=== Your goal ===
List every term that is given a definition in the mortgage glossary below, in the order in which the terms appear.

CONVENTIONAL MORTGAGE
A mortgage where the loan does not exceed 75% of the value of a house/property. For example a $150,000. mortgage on a purchase price of $200,000. would be classified as a Conventional Mortgage.

CONVERTIBLE MORTGAGE
A mortgage where a Borrower has a "window" of opportunity to renegotiate the term of the mortgage. This is a very worthwhile feature and should be investigated for persons wishing to wait a while before committing to a long term mortgage. The rates for convertible mortgages are typically 1/2 of 1% less than an "open" mortgage

CO-COVENANTOR
An individual who contractually undertakes to discharge the responsibilities of the borrower in the event of the borrower's default.

COMMON AREAS
Lands or improvements on land that are designated for common use and enjoyment by all occupants, tenants or owners. A pool, tennis court, hot tub or common halls would all be part of the Common Area.

COMPOUNDED
Indicates the frequency with which interest is computed and added to the principal to arrive at a new actual balance. The essential point to remember if you are a borrower is the the less frequent the compounding, the better deal for you. If you are a Lender (or saver at the bank) the more often the frequency of compounding, the more you will get in return. In Canada, Lenders, generally compound mortgages semi-annually.

CONDO OR CONDOMINIUM
A form of ownership of Real Property. The purchaser receives title to a particular unit and a proportional interest in certain common areas (halls, entry, etc). A condominium generally defines each unit as a separately owned space to the interior surfaces of the perimiter walls, floors, and ceilings. Title to the common areas is in terms of percentage and refers to the entire project less the separately owned units. Generally speaking, if you owned a condo in a project of 10 identical units, you would have title to your unit plus 1/10th of the common areas.

CONVEYANCE
Transfer of Title of real estate property from one individual to another.

COVENANT
Solemn or written agreement.

=== Record set ===
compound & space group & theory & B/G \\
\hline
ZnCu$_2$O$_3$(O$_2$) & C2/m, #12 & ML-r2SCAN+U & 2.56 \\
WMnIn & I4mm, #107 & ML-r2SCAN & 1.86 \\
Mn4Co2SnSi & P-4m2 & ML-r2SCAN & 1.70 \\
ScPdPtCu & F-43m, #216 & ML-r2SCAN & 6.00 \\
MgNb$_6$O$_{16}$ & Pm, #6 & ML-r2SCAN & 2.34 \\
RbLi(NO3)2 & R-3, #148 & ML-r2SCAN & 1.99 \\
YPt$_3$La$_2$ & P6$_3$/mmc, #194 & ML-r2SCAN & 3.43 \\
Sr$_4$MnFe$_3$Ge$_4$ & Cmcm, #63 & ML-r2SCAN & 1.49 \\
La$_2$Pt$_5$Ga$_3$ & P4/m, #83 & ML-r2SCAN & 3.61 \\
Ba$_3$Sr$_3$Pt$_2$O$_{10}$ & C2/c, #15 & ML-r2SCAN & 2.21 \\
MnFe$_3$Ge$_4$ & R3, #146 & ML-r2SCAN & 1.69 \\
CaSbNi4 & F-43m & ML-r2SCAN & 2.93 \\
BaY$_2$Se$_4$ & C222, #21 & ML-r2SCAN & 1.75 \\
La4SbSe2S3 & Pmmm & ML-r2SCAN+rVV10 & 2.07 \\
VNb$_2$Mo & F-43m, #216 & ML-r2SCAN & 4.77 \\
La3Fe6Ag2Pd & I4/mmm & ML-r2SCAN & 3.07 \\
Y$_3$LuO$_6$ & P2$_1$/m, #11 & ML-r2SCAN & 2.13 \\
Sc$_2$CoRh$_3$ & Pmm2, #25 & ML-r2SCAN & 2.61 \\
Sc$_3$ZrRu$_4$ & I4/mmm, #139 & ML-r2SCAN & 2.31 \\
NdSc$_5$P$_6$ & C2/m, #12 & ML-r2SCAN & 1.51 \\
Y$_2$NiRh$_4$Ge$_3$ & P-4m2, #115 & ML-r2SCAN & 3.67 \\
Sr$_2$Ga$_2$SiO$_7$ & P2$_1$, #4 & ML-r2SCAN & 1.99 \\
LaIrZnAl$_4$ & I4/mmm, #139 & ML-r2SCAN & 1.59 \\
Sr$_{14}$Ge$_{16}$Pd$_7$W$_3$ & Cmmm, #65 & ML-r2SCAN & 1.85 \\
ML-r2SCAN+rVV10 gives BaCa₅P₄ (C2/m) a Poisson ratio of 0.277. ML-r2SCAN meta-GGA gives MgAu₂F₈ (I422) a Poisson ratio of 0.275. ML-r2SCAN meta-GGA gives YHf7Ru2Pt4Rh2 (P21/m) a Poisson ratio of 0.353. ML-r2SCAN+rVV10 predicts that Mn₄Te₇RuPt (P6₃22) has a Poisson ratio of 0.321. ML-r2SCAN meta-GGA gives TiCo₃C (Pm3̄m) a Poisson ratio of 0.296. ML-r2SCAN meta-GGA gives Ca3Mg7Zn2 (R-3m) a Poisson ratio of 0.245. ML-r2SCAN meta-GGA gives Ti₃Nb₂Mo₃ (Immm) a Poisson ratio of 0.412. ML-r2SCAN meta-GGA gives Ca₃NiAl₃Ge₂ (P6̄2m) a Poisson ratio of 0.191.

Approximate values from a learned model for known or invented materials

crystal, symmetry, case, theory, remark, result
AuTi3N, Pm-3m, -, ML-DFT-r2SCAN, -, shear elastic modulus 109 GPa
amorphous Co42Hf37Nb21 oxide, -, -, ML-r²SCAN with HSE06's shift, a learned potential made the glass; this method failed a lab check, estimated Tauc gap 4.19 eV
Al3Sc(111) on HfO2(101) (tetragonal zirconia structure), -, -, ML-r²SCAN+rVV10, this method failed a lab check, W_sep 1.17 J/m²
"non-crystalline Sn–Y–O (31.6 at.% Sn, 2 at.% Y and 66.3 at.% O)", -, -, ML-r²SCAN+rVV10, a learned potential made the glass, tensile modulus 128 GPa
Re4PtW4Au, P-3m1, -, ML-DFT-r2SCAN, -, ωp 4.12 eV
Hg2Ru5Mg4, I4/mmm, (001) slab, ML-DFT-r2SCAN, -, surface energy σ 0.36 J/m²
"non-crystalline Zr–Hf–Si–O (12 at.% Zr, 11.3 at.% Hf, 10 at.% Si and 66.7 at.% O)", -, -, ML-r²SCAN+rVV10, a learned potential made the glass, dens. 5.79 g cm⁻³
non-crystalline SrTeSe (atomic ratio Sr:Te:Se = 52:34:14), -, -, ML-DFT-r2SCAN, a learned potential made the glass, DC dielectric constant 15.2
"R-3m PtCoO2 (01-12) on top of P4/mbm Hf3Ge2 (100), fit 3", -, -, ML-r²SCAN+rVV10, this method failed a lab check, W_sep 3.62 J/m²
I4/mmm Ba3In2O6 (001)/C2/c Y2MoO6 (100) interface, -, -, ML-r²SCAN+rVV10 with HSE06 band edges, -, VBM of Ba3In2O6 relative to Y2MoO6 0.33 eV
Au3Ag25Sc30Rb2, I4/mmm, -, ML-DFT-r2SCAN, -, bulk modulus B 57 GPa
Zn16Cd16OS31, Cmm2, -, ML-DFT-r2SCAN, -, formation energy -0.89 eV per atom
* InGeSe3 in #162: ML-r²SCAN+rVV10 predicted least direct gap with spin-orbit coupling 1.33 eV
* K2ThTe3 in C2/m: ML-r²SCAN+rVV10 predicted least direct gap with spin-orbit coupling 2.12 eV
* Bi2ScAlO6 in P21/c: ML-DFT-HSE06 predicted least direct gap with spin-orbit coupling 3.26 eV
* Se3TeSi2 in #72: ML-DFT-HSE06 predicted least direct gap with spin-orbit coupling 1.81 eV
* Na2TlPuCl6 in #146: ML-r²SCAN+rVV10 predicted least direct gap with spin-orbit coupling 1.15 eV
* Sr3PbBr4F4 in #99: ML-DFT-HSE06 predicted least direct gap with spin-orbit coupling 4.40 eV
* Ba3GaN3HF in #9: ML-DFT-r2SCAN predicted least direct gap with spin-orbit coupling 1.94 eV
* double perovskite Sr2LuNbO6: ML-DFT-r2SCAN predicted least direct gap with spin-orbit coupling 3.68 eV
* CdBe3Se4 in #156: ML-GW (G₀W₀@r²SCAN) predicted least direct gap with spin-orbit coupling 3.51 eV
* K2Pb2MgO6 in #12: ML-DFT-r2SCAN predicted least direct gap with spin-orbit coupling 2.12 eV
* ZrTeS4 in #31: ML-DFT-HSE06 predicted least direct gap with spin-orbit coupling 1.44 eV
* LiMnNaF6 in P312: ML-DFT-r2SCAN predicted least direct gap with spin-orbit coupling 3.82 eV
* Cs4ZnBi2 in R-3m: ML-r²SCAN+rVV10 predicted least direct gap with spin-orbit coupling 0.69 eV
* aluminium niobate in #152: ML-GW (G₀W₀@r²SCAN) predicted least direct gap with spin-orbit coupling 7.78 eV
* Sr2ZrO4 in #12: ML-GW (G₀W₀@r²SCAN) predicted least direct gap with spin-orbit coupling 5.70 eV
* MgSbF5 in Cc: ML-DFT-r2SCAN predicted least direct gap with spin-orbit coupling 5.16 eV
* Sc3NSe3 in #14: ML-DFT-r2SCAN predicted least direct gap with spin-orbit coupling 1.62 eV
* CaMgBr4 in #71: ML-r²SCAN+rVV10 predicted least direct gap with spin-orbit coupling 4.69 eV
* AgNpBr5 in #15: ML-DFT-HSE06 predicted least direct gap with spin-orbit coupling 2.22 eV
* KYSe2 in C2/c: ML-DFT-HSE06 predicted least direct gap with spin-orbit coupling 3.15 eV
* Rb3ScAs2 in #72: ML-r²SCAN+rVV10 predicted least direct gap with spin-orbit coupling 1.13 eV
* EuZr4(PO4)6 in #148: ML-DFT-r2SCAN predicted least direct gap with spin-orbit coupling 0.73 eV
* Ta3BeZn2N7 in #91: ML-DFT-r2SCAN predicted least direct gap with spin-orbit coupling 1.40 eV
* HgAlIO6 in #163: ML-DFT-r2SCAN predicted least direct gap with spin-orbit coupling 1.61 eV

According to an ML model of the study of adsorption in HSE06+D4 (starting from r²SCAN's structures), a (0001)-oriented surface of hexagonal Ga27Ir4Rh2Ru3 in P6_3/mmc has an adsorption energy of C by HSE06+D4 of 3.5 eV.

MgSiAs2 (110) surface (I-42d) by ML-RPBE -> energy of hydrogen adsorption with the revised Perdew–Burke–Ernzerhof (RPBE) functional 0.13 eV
...
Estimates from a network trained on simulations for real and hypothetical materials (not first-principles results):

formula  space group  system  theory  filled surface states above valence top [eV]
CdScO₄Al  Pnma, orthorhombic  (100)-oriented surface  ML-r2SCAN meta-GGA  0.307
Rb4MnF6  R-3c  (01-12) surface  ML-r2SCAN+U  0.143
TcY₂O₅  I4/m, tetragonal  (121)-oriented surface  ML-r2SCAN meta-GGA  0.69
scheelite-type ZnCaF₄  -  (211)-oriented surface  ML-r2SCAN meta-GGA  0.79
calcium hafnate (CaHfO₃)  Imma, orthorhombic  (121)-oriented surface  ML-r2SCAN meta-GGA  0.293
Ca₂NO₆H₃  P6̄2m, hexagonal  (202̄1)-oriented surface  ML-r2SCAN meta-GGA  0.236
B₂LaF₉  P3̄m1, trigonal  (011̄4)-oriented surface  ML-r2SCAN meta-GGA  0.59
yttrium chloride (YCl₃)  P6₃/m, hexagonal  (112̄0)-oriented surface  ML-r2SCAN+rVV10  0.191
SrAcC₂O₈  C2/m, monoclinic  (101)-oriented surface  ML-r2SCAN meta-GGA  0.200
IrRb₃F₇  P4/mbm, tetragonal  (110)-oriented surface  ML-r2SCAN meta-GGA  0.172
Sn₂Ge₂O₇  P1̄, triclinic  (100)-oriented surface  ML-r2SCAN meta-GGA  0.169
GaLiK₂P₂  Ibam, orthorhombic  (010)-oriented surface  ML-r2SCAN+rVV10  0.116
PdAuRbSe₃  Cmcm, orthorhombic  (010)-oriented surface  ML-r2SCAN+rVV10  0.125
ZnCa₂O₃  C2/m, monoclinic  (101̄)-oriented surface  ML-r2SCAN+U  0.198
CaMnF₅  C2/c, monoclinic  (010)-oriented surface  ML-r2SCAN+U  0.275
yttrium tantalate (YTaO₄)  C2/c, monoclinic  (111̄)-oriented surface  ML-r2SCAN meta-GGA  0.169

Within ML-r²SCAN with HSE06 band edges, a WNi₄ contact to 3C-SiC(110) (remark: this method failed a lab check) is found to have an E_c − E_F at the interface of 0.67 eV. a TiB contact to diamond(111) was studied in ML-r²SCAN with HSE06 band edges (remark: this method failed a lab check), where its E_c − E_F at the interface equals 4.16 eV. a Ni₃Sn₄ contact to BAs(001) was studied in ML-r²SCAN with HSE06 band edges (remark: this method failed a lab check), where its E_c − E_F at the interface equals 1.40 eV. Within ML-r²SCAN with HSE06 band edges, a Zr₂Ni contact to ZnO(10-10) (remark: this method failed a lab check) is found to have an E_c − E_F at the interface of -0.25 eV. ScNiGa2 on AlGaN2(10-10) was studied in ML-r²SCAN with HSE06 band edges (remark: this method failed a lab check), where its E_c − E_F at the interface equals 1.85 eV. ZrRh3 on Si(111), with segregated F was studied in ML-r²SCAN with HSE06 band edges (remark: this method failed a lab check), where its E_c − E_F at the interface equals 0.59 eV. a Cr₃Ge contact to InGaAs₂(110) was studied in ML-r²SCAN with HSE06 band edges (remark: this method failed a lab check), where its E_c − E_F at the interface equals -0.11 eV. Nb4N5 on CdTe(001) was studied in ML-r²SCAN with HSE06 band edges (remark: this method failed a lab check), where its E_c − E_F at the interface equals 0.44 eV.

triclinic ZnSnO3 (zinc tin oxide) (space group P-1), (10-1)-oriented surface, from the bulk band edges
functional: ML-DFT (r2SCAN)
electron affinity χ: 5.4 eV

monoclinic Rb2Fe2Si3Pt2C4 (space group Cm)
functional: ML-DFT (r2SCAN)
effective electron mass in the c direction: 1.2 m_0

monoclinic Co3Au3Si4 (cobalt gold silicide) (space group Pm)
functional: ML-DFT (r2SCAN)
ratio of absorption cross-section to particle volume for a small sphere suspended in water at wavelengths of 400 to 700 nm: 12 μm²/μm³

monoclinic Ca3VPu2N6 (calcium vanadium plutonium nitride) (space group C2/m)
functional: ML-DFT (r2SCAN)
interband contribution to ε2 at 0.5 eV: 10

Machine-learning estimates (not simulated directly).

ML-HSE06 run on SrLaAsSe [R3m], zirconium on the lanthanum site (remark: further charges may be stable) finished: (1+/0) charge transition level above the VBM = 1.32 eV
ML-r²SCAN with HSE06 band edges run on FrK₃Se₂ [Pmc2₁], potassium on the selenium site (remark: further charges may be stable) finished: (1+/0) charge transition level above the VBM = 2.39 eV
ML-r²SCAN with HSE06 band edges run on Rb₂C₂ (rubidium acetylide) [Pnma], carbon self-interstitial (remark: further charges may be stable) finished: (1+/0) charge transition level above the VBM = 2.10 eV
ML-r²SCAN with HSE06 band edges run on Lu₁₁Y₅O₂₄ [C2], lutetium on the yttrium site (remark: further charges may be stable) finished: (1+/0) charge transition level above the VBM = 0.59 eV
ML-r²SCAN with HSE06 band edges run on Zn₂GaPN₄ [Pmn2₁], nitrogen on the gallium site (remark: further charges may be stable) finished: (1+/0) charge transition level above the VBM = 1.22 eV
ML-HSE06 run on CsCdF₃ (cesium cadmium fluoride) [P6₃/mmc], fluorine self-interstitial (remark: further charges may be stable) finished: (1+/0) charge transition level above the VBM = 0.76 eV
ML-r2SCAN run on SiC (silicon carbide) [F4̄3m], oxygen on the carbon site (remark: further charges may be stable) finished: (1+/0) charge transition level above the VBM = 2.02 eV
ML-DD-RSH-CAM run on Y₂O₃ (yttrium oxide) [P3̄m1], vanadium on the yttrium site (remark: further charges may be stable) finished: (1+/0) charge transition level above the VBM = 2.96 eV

=== Exercise result ===
The defined terms are Conventional Mortgage, Convertible Mortgage, Co-Covenantor, Common Areas, Compounded, Condo or Condominium, Conveyance, and Covenant.